What this task involves:
Scan the entries below. Return every line that includes "standing".

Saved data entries
· · ·
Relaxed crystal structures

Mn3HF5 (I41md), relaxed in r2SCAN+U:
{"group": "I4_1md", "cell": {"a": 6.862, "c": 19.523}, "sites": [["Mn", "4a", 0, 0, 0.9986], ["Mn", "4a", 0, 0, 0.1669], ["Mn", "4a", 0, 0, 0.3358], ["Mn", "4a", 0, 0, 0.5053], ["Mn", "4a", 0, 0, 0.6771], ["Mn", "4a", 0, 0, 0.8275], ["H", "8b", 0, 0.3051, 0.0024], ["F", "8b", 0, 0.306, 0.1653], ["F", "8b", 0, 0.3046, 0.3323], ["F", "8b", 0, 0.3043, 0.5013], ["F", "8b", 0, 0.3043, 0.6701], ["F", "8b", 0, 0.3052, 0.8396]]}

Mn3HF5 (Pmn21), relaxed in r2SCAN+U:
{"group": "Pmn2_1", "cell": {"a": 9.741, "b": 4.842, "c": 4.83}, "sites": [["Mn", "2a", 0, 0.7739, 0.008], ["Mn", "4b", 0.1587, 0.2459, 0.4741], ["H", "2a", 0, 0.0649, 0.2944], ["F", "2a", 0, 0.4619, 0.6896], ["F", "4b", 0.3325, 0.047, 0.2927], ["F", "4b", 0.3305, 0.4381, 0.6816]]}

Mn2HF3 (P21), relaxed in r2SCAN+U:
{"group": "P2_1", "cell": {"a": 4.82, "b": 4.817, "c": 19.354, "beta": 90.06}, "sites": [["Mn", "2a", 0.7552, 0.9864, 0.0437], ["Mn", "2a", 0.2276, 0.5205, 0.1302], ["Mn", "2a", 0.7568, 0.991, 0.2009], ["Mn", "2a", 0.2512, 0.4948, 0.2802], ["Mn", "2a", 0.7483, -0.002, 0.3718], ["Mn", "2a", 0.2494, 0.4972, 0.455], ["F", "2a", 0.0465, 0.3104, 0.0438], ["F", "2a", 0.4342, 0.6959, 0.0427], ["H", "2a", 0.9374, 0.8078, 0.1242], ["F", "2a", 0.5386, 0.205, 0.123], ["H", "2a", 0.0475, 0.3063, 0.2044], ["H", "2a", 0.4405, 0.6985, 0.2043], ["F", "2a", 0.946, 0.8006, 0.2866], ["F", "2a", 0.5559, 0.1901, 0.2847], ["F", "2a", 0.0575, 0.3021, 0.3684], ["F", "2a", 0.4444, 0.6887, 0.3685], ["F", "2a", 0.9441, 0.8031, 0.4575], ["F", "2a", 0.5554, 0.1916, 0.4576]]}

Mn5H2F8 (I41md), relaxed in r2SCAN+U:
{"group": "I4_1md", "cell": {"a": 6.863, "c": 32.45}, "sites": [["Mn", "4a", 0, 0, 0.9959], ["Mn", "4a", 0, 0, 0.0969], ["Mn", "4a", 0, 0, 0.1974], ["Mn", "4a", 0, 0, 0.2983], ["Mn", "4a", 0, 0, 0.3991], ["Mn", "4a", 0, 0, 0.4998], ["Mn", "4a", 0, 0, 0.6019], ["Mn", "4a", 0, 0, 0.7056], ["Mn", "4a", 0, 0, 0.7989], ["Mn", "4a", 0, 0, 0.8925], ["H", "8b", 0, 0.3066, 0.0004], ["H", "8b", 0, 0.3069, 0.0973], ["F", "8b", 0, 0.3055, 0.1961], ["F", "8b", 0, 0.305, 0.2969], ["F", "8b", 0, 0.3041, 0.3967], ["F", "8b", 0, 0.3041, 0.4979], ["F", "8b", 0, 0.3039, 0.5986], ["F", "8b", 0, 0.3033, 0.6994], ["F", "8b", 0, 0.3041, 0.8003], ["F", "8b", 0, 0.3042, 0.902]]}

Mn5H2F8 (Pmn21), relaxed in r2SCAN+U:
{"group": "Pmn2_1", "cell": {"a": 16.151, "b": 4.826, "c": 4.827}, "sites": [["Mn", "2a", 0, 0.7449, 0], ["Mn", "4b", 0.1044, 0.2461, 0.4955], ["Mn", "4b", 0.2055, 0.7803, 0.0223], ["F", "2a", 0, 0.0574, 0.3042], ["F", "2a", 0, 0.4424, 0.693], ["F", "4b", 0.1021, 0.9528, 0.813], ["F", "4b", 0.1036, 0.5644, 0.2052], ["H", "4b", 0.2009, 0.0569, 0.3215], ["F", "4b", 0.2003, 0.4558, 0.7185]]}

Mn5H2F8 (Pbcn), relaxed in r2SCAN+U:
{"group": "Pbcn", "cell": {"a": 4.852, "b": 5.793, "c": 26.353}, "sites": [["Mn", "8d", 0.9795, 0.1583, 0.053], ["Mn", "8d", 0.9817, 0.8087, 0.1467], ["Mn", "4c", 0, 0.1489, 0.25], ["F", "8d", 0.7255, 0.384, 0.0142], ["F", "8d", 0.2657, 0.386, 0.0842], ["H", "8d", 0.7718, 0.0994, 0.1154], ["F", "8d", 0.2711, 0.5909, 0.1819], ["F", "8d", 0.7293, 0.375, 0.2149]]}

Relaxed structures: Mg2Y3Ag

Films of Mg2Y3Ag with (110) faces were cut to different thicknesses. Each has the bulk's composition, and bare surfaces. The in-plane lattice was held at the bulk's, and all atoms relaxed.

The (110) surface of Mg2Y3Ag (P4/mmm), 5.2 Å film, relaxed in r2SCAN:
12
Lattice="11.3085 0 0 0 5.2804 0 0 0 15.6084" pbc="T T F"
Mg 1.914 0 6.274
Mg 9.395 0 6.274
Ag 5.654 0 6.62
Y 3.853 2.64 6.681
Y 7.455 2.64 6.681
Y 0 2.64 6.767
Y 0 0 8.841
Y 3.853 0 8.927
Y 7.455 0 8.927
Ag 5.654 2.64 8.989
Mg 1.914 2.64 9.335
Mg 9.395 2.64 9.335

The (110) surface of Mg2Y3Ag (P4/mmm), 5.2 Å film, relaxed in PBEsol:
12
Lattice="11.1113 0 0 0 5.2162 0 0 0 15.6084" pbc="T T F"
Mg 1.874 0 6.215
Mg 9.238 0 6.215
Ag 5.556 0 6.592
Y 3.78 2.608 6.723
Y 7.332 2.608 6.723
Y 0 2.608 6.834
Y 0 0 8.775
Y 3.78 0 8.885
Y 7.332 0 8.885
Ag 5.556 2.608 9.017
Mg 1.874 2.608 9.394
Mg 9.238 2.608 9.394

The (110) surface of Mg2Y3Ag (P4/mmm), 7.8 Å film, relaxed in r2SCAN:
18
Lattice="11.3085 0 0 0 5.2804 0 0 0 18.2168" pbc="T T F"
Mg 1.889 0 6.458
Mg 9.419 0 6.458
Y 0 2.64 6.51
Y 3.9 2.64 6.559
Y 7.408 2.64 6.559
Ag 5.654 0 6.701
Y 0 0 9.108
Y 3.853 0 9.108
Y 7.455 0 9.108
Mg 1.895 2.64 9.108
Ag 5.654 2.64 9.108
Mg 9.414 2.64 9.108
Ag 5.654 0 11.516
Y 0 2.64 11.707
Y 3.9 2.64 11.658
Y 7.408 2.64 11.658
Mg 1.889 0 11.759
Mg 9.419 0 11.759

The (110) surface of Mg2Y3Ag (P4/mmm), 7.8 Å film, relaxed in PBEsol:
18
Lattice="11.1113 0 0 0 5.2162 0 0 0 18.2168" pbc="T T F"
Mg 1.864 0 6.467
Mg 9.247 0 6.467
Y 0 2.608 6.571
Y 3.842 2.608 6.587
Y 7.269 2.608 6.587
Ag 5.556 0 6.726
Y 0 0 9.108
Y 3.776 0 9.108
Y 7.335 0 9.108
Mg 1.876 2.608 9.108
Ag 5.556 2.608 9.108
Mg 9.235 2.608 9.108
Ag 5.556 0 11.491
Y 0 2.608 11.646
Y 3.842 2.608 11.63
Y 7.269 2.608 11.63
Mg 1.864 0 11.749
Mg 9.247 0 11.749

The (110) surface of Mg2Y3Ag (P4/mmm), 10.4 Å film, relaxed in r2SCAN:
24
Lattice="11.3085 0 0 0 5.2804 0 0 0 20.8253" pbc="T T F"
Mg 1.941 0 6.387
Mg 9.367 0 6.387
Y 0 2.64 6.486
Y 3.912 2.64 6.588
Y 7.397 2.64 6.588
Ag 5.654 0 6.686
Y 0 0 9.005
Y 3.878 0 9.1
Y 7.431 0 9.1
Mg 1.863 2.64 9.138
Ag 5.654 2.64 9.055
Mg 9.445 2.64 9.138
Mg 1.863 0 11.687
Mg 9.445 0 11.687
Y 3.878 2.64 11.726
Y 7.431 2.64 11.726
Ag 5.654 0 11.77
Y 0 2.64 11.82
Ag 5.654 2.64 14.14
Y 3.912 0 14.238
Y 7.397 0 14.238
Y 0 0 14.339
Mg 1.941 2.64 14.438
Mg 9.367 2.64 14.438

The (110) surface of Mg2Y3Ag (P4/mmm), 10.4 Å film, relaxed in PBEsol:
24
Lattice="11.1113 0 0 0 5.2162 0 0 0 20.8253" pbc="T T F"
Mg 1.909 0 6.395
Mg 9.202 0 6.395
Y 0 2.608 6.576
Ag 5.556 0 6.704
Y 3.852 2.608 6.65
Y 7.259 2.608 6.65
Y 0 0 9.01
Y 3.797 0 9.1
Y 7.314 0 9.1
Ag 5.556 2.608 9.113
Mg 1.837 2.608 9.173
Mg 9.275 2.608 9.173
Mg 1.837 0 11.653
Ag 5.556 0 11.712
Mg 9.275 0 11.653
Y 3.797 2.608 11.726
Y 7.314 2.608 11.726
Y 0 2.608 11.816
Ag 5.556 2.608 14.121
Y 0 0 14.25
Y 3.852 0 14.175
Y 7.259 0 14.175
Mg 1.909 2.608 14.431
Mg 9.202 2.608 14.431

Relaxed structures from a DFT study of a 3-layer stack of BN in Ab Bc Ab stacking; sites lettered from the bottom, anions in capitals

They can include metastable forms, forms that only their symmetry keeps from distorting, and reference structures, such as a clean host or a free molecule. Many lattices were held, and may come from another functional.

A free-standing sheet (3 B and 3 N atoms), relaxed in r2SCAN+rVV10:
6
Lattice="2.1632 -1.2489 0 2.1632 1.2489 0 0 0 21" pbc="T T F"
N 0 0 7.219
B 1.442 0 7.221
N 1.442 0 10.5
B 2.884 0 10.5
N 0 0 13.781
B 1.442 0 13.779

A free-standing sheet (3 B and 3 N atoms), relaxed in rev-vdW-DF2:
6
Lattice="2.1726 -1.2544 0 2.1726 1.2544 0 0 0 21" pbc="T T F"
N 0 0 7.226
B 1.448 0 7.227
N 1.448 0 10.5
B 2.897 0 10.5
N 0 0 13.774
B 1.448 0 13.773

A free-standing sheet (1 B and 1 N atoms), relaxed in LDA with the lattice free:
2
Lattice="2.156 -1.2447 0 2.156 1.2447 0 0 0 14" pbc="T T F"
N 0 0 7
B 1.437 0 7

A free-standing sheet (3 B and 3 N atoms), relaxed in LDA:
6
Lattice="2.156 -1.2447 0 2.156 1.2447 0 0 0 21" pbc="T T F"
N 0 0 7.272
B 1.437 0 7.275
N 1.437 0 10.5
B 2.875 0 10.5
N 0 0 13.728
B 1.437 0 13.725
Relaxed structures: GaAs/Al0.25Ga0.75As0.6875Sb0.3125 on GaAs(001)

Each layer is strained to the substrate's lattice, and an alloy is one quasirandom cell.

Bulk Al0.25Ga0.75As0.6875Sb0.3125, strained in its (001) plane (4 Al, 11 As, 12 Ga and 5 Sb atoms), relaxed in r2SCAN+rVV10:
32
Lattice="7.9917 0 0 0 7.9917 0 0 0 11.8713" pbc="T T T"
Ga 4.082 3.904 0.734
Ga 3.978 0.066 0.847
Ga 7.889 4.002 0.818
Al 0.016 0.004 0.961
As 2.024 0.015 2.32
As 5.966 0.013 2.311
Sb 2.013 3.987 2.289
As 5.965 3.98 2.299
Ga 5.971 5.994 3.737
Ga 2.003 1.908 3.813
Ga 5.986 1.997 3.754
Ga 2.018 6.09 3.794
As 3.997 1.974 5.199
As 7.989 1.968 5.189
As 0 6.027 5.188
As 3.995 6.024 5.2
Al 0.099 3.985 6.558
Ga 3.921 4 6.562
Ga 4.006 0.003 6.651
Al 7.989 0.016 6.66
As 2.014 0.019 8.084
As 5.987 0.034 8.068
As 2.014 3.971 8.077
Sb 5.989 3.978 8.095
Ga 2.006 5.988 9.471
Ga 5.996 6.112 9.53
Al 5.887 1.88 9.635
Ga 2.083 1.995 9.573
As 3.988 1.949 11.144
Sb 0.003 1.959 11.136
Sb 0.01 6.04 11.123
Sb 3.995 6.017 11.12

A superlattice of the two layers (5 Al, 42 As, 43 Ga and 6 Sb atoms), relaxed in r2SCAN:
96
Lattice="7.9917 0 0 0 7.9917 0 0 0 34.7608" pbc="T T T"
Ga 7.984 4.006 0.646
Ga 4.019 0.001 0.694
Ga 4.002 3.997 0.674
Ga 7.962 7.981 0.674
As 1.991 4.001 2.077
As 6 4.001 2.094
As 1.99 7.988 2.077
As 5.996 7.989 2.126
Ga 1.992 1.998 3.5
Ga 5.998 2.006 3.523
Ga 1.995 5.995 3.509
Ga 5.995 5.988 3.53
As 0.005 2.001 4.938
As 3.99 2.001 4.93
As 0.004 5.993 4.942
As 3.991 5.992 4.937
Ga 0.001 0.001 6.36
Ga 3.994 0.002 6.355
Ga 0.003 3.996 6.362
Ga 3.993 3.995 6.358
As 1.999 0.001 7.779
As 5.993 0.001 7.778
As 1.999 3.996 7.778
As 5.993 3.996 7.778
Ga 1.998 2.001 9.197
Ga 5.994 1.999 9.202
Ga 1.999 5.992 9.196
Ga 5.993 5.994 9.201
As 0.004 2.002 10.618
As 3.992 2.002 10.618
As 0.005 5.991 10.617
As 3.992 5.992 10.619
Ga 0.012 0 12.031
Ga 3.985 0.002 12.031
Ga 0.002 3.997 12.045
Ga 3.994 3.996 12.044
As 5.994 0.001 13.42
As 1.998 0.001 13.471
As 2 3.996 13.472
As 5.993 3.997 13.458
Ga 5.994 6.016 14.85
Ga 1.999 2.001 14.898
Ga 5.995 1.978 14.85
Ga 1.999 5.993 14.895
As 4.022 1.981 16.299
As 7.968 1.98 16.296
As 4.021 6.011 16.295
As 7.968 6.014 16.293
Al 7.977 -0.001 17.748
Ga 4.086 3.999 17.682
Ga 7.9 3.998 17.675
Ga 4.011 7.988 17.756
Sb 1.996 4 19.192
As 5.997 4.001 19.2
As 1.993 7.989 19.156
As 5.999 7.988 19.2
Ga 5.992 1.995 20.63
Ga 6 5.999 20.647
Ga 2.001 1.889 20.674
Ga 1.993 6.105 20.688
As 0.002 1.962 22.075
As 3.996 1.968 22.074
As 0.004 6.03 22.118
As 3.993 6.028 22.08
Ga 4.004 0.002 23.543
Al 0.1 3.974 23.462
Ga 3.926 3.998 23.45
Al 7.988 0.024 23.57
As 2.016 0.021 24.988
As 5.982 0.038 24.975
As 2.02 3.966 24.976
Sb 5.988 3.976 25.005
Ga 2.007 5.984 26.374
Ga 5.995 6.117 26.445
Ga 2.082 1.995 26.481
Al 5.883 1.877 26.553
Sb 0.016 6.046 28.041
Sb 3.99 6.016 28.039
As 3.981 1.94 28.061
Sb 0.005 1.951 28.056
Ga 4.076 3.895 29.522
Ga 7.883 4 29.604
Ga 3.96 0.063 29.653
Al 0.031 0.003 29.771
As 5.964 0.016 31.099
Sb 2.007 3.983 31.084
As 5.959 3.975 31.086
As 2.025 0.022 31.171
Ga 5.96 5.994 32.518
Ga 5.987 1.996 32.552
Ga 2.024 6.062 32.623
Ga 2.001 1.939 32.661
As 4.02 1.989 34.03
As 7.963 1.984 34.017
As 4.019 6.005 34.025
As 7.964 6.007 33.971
· · ·
Exercise solution:
A free-standing sheet (3 B and 3 N atoms), relaxed in r2SCAN+rVV10:
A free-standing sheet (3 B and 3 N atoms), relaxed in rev-vdW-DF2:
A free-standing sheet (1 B and 1 N atoms), relaxed in LDA with the lattice free:
A free-standing sheet (3 B and 3 N atoms), relaxed in LDA:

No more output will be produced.